Your output must be the line containing "Answer: surface energy" followed by every later line in the entries below, all copied exactly.

Saved data entries:
※

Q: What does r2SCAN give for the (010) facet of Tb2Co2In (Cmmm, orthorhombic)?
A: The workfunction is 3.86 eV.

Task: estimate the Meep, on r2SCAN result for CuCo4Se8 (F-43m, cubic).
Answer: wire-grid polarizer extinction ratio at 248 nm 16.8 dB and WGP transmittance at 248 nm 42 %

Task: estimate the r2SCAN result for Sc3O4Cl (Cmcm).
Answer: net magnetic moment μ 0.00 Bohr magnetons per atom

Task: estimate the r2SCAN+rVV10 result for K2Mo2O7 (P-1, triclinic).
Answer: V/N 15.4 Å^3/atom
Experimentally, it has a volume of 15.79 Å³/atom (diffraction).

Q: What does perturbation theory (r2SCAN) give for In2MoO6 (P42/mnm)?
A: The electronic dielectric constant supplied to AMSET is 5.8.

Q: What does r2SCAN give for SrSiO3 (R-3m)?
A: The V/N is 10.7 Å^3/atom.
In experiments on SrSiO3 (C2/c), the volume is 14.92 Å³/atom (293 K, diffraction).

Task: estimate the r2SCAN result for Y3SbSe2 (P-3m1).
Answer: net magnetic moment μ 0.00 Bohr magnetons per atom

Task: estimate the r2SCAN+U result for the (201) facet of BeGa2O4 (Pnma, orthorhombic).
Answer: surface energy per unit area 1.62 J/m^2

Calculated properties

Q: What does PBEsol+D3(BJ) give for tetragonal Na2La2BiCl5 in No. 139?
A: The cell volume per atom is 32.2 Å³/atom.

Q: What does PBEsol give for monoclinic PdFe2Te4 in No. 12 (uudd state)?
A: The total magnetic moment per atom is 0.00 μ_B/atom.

※

- Response
Answer: surface energy per unit area 1.62 J/m^2

Calculated properties

Q: What does PBEsol+D3(BJ) give for tetragonal Na2La2BiCl5 in No. 139?
A: The cell volume per atom is 32.2 Å³/atom.

Q: What does PBEsol give for monoclinic PdFe2Te4 in No. 12 (uudd state)?
A: The total magnetic moment per atom is 0.00 μ_B/atom.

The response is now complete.